Actively managed ETFs, particularly those of the fixed income variety, are among the fastest-growing ETF segments today. That growth has been facilitated in part by advisors moving away from higher-fee mutual funds and issuers converting popular mutual funds to the ETF wrapper, among other factors.
The groundswell of enthusiasm for active ETFs is benefiting upstarts such as the ALPS/SMITH Core Plus Bond ETF (SMTH) and the ALPS Intermediate Municipal Bond ETF (MNBD). In particular, SMTH is an impressive active ETF growth story. That’s because it’s home to nearly $2.2 billion in assets under management and it hasn’t even turned 2 years old yet.
The success of exchange traded funds like SMTH and MNBD is attributable to many factors.
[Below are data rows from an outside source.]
DFT results

Compound & Symmetry & Case & Theory & Remark & Result \\
\hline
In$_2$AlN$_2$P & Imm2 & (010) surface plane, 10.0 Å thick layer & mBEEF & - & electron work function 3.9 eV \\
Cs$_2$YbCl$_4$ & I4/mmm & - & PBEsol & - & atomic volume 34 Å3/atom \\
HCoOCl & P6$_3$mc & - & optPBE-vdW & doubtful & calculated widest gap in the density of states around E$_F$ 0.882 eV \\
Sc$_6$As$_2$S & C2/m & (110) surface plane, 10.6 Å thick layer & HSE06 & - & density of states N(E) averaged over approximately E$_F$ ± 0.2 eV 0.757 states/eV per atom \\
HSE06 on r2SCAN geometries predicts that an In atom (bonded to 5 O; 3.98 Å from the defect) at an O vacancy (charge +2; the missing O was bonded to 2 In, 1 Ga and 1 Zn; nearest metals Zn at 2.0 Å, In at 2.2 Å, Ga at 2.3 Å, In at 2.6 Å and Zn at 3.1 Å) in amorphous oxide with a metal composition of In:Ga:Zn = 4:2:3 (remark: such values missed their lab check, which had only other elements; a learned potential made the glass) has a C_Q (e²qQ/h) of ¹¹⁵In of -371 MHz.
DFT-r2SCAN predicts that an In atom (bonded to 6 O at 2.10 to 2.29 Å) in amorphous InGaZnO4 generated with a cooling rate of 3 K/ps (quenched sample no. 8, free of defects) (remark: such values missed their lab check, which had only other elements; a learned potential made the glass) has a C_Q (e²qQ/h) of ¹¹⁵In of -261 MHz and an asymmetry parameter of the nuclear quadrupole interaction of 0.31.
HSE06 on r2SCAN geometries gives an In atom (with a share of the trapped electrons; neighbours O at 2.14, 2.15, 2.20 and 2.34 Å; nearest metal Ga at 2.69 Å; 1.87 Å from the defect) at an O vacancy holding one H (charge -1; as H on metal; the missing O was bonded to 1 In, 1 Ga and 2 Zn; nearest metals Ga at 1.5 Å, In at 1.9 Å, Zn at 2.2 Å, In at 3.0 Å and In at 3.6 Å) in amorphous oxide with a metal composition of In:Ga:Zn = 2:1:2 (remark: such values missed their lab check, which had only other elements; a learned potential made the glass; metals trap two of the electrons, and in HSE06 such forms are almost never as stable as charge +1) a C_Q (e²qQ/h) of ¹¹⁵In of -276 MHz and an asymmetry parameter of the nuclear quadrupole interaction of 0.68.
HSE06 on r2SCAN geometries predicts that an In atom (bonded to 6 O; 2.47 Å from the defect) at interstitial H (charge -1; as a hydroxyl; nearest metals Zn at 2.3 Å, In at 2.5 Å, In at 2.6 Å, In at 2.8 Å and In at 2.8 Å) in amorphous indium-zinc oxide (1:1 In:Zn) (remark: such values missed their lab check, which had only other elements; a learned potential made the glass; metals trap two of the electrons, and in HSE06 such forms are almost never as stable as charge +1; includes a lasting rearrangement of the glass; the sign means little, as η is near 1) has a C_Q (e²qQ/h) of ¹¹⁵In of 166 MHz.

DFT-r2SCAN run on Fe2Pd8Ag (space group C2/m) finished: μ0M = 0.65 T, spin polarization of the density of states at the Fermi level = -65 %
r2SCAN+U+rVV10 run on monoclinic CsZnVCl₆ (space group C2, monoclinic) finished: E above hull = 46 meV atom⁻¹, density ρ = 2.89 g/cm^3
r2SCAN+U run on triclinic NiTiO₃ (nickel titanate) (space group P1, triclinic) finished: atomic volume = 10.1 A^3/atom [experiment: NiTiO3 (R-3): volume = 10.08 Å³/atom (diffraction)]
r2SCAN+rVV10 run on monoclinic Cu₂ScTe₃ (space group C2/m, monoclinic) finished: unscreened plasma frequency = 2.50 eV, √⟨v_F²⟩ = 3.95 ×10⁵ m/s, ρλ = 32.1 ×10⁻¹⁶ Ω m², smallest intraband plasma frequency = 1.74 eV, maximum plasma frequency = 3.43 eV, product of resistivity and electron mean free path along the most favourable axis = 16.7 ×10⁻¹⁶ Ω m²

Calculated properties

Calculations on the Mn impurity on the (111) surface of cubic Cu (Fm-3m) (unreconstructed vicinal (557), step type: A (close-packed, square microfacet), terrace width: 12.4 Å, coverage: 1 Mn/7.6 Å of step) with RPBE on rescaled PBEsol geometries (remark: not checked against measurements; the binding is too near zero to tell its sign) yield a terrace-to-step segregation energy (lowest-energy site on each, positive for enrichment at steps) of 0.04 eV, a change in step energy per unit length on moving Mn from the terrace to the step of -5 meV/Å, a base-10 logarithm of the occupation of the most favourable step site relative to the most favourable terrace site (dilute Boltzmann approximation, 25 °C) of 0.7, a base-10 logarithm of the occupation of the most favourable step site relative to the most favourable terrace site (dilute Boltzmann approximation, 200 °C) of 0.4 and a base-10 logarithm of the occupation of the most favourable step site relative to the most favourable terrace site (dilute Boltzmann approximation, 400 °C) of 0.3.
formula & case & theory & remark & ground-state q$_{Bader}$(C) [e] & final-state Bader charge of C, including the core-hole charge [e] & increase in the adsorbate's Bader electron population with the core hole (an overestimate of the charge transfer) \\
\hline
a-SiO$_{2}$ (4.1 OH/nm²) & C atom (in C2H5S; bonded to 2 H, C and S) of the adsorbed product of the step OH* + EtSH → SEt* + H2O, adsorbed at a surface density of 0.69 × 10¹⁴ per cm² & r²SCAN on r²SCAN+rVV10 geometries & one small patch, and a learned potential made the glass; the surface is metastable, as it has a lower form; the product may have lower forms & -0.07 & -1.07 & 0.13 \\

These include the ETF wrapper, active or passive, being more hospitable to investors when it comes to paying taxes. Put simply, ETFs’ creation/redemption process leaders to fewer taxable events for investors.
“Tax efficiency won’t affect pretax returns and thus success rates, but reduced trading costs should marginally improve them. The main pretax benefit of active ETFs versus mutual fund peers is their lower fees,” noted Morningstar’s Bryan Armour.
Speaking of Fees…
Among the largest drivers of the ETF revolution has been those funds’ status as often being significantly cheaper than actively managed funds. But in what’s good news for advisors and investors considering products like SMTH and MNBD, gone are the days when passive ETFs dominated the “cheap ETF” conversation. Translation: Many active ETFs are, at a minimum, much more cost-effective than comparable mutual funds.
“Investors tend to prefer cheaper funds, too. The fee paid by the average invested dollar drops to 0.40% for ETFs and 0.58% for mutual funds. From this perspective, ETFs’ fee advantage over mutual funds shrinks, but the hurdle remains lower. Active ETFs should be more competitive than the average active mutual fund,” added Armour.
As noted above, SMTH is already proving to be a growth story in its own right. And MNBD is finding its footing, too. It’s possible both ALPS exchange traded funds will continue adding assets at noteworthy levels going forward. That’s because they’re now established players in an ETF segment that’s increasingly a priority for asset allocators.
“Active managers are now racing each other to launch ETFs. Over 1,300 active ETFs have been launched since the start of 2024. Active managers’ change of heart on daily transparency largely comes down to revenue. Active ETFs are collecting inflows, while active mutual funds are bleeding outflows,” concluded Morningstar’s Armour.